### Task set
a – What does the blog post on text classification and clustering say on these points?
(i) Which algorithm does it use for text clustering?
(ii) How many sentences were collected for training, and from which three categories?
(iii) What is the smallest entity that can be envisaged to retain the chemical properties of the element?
b – In what sense are the mathematical tools developed by AI researchers "truly scientific", according to the blog post on text classification and clustering? Explain in one or two sentences.

### Extract

══════════════════════════════

Text classification is a problem where we have fixed set of classes/categories and any given text is assigned to one of these categories. In contrast, Text clustering is the task of grouping a set of unlabeled texts in such a way that texts in the same group (called a cluster) are more similar to each other than to those in other clusters.

This blog-post implements the above two tasks using well-known machine algorithms: K-NN and K-Means respectively. We will walk through the following steps:

1. A simple text cleaning definition.
2. Feature Extraction.
3. Training the models.
4. Testing the models.

For training K-NN and K-Means models, the following 30 sentences were collected from 3 categories, namely Cricket, Artificial Intelligence and Chemistry.

1. Cricket is a bat and ball game played between two teams of eleven players each on a cricket field.
2. Each phase of play is called an innings during which one team bats, attempting to score as many runs as possible.
3. The teams have one or two innings apiece and, when the first innings ends, the teams swap roles for the next innings
4. Before a match begins, the two team captains meet on the pitch for the toss of a coin to determine which team will bat first.
5. Two batsmen and eleven fielders then enter the field and play begins when a member of the fielding team, known as the bowler, delivers the ball.
6. The most common dismissal in cricket match are bowled, when the bowler hits the stumps directly with the ball and dislodges the bails. Batsman gets out.
7. Runs are scored by two main methods: either by hitting the ball hard enough for it to cross the boundary, or by the two batsmen swapping ends.
8. The main objective of each team is to score more runs than their opponents.
9. If the team batting last is all out having scored fewer runs than their opponents, they are said to have "lost by n runs".
10. The role of striker batsman is to prevent the ball from hitting the stumps by using his bat and, simultaneously, to strike it well enough to score runs
11. Artificial intelligence is intelligence exhibited by machines, rather than humans or other animals. 
12. the field of AI research defines itself as the study of "intelligent agents": any device that perceives its environment and takes actions that maximize its chance of success at some goal
13. The overall research goal of artificial intelligence is to create technology that allows computers and machines to function in an intelligent manner.
14. Natural language processing[77] gives machines the ability to read and understand human language and extract intelligence from it.
15. AI researchers developed sophisticated mathematical tools to solve specific subproblems. These tools are truly scientific, in the sense that their results are both measurable and verifiable.
16. An intelligent agent is a system that perceives its environment and takes actions which maximize its chances of success.
17. AI techniques have become an essential part of the technology industry, helping to solve many challenging problems in computer science.
18. Recent advancements in AI, and specifically in machine learning, have contributed to the growth of Autonomous Things such as drones and self-driving cars.
19. AI research was revived by the commercial success of expert systems,[28] a form of AI program that simulated the knowledge and analytical skills of human experts.
20. Advanced statistical techniques (loosely known as deep learning), access to large amounts of data and faster computers enabled advances in machine learning and perception.
21. A compound is a pure chemical substance composed of more than one element and the properties of a compound bear little similarity to those of its elements.
22. Since the properties of an element are mostly determined by its electron configuration, the properties of the elements likewise show recurring patterns or periodic behaviour.
23. The property of inertness of noble gases makes them very suitable in chemicals where reactions are not wanted.
24. The atom is also the smallest entity that can be envisaged to retain the chemical properties of the element, such as electronegativity, ionization potential and preferred oxidation state.

══════════════════════════════

### Data excerpt
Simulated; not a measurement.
{"formula": "Ti2Sn(PO4)3", "space_group": "R-3c", "property": "electric field gradients and quadrupole couplings", "method": {"name": "r²SCAN+U (U = 1.4 eV on Ti)", "program": "dft", "known_error": "In our tests on 74 crystals, none a known magnet or with a U, 83 quadrupole couplings lay typically 10% from the measured ones, but small ones can be far off, and in four salts with nearly degenerate d orbitals Fe's Mössbauer splittings were mostly 1.6 to 3 times too large."}, "notes": ["The gradients are for atoms at rest. Vzz is the tensor's principal value of largest size. A coupling is the size of eQVzz/h, for the isotope's tabulated quadrupole moment Q (Stone, IAEA, INDC(NDS)-0833, 2021). A site's number counts its element's sites in the structure's order.", "Spin–orbit coupling is left out, which can move the gradients at and beside Sn. In our tests it moved some heavy elements' by next to nothing, and Bi's in Bi₂Se₃ by over half.", "The gradients are those of the magnetic state, whose order, uneven filling of the orbitals or slight distortion can give a site a gradient or an asymmetry that the structure's symmetry forbids. Where it makes a site's atoms differ, the largest is given. An NQR line leaves out the hyperfine field of that order, which would split it.", "The remaining notes are on the crystal's structure and ground state.", "r²SCAN+U can choose the wrong magnetic order, or give one to a crystal that really has none.", "A U can give moments to a compound with one d electron that really has none, as it does the metal SrVO₃, and VO₂, whose ions really pair."], "caution": "Some of these results are doubtful; see the notes after them.", "values": {"sites": {"Ti": {"Vzz_1e21_V_per_m2": -5.19, "asymmetry": 0.0, "Vzz_axis": "along c", "isotope": "49Ti", "quadrupole_coupling_size_MHz": 31.0, "highest_NQR_line_MHz": 6.64}, "Sn": {"Vzz_1e21_V_per_m2": -9.17, "asymmetry": 0.0}, "P": {"Vzz_1e21_V_per_m2": -0.38, "asymmetry": 0.99}, "O1": {"Vzz_1e21_V_per_m2": 9.41, "asymmetry": 0.09, "isotope": "17O", "quadrupole_coupling_size_MHz": 5.83, "highest_NQR_line_MHz": 1.74}, "O2": {"Vzz_1e21_V_per_m2": 9.08, "asymmetry": 0.51, "isotope": "17O", "quadrupole_coupling_size_MHz": 5.62, "highest_NQR_line_MHz": 1.61}}}, "structure": {"cell": {"a": 8.596, "c": 22.45}, "sites": [["Ti", "12c", 0, 0, 0.149], ["Sn", "6b", 0, 0, 0], ["P", "18e", 0.2893, 0, 0.25], ["O", "36f", 0.0237, 0.2028, 0.1938], ["O", "36f", 0.0245, 0.19, 0.9112]], "relaxed_in": "r²SCAN+U (U = 1.4 eV on Ti)", "starting_structure": "a calculated one from the Materials Project"}, "ground_state": {"method": "r²SCAN+U", "program": "dft", "energy_above_hull_meV_per_atom": 24, "magnetic_order": "ferromagnetic", "kind_of_order_is_decided_in_this_method": false}, "notes_on_the_results": {"notes": ["Where the asymmetry is near 1, Vzz's sign and axis say little.", "The remaining notes are on the crystal's structure and ground state.", "The magnetic order is undecided, since the lowest states are too close to rank with confidence.", "The electrons with a U may settle in several states, and this is the lowest that a search found in this cell."]}, "run_times": {"this_property": ["r²SCAN+U single point with electric field gradients (36 atoms, 128 k-points, spin-polarised): 32 s on 16 vCPUs (AMD EPYC)."]}}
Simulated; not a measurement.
{"formula": "Ba3CeTh2N6", "space_group": "C2/m", "property": "spin–orbit splittings at the band edges", "method": {"name": "r²SCAN with spin–orbit coupling", "program": "dft", "known_error": "In our tests on 11 semiconductors with no atom heavier than tellurium, r²SCAN's split-off energies were typically 5% under the measured ones (in Carrier and Wei, arXiv:cond-mat/0403409), while its gaps are usually too narrow, and its spin splittings have had only one test against measurement (Sakano et al., arXiv:1205.3005)."}, "notes": ["The bands, and so the gap, were made self-consistent with spin–orbit coupling, with no atom moved.", "The crystal has an inversion, which with time reversal keeps every level twofold, so no band's spins are split.", "Coordinates of k are in the reciprocal axes of the conventional cell.", "The remaining notes are on the crystal's structure and ground state.", "The ground state's two gaps alone don't show whether spin–orbit coupling has inverted the bands.", "With spin–orbit coupling a gap in r²SCAN is usually too narrow, unless the bands are inverted, so it needn't be nearer the real one than the gap without."], "caution": "Some of these results are doubtful; see the notes after them.", "values": {"r²SCAN_gap_without_the_coupling_eV": 0.37, "r²SCAN_gap_with_the_coupling_eV": 0.2, "valence_top_at": "zone-boundary point k = (0, 1, 0)", "conduction_bottom_at": "zone-boundary point k = (0, 1, 0)", "valence_spin_splitting_meV": 0, "valence_spin_splitting_coefficient_α_eV_Å": 0, "conduction_spin_splitting_meV": 0, "conduction_spin_splitting_coefficient_α_eV_Å": 0}, "structure": {"cell": {"a": 6.49, "b": 11.243, "c": 6.774, "beta": 108.59}, "sites": [["Ba", "2a", 0, 0, 0], ["Ba", "4g", 0, 0.3355, 0], ["Ce", "2d", 0, 0.5, 0.5], ["Th", "4h", 0, 0.1669, 0.5], ["N", "4i", 0.2349, 0, 0.6939], ["N", "8j", 0.2293, 0.3351, 0.6942]], "relaxed_in": "r²SCAN", "starting_structure": "a calculated one from the Alexandria database"}, "ground_state": {"method": "r²SCAN", "program": "dft", "energy_above_hull_meV_per_atom": 33, "magnetic_order": "none"}, "notes_on_the_results": {"notes": ["In so narrow a gap the coupling may have inverted the bands, which this calculation doesn't check.", "Without the coupling, neither edge is a threefold level that lies clear of the other bands, so no split-off energy is given.", "The remaining notes are on the crystal's structure and ground state.", "In r²SCAN, a gap as narrow as this crystal's is often half the real one, or less."]}, "run_times": {"this_property": ["r²SCAN+SOC single point with band energies (12 atoms, 80 k-points, with a search for the band edges over many further k-points): 41 s on 16 vCPUs (Intel Xeon)."]}}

══════════════════════════════

### Answer list
a –
(i) K-Means.
(ii) 30 sentences, from Cricket, Artificial Intelligence and Chemistry.
(iii) The atom.

b – The tools are truly scientific in the sense that the results they give can be both measured and verified.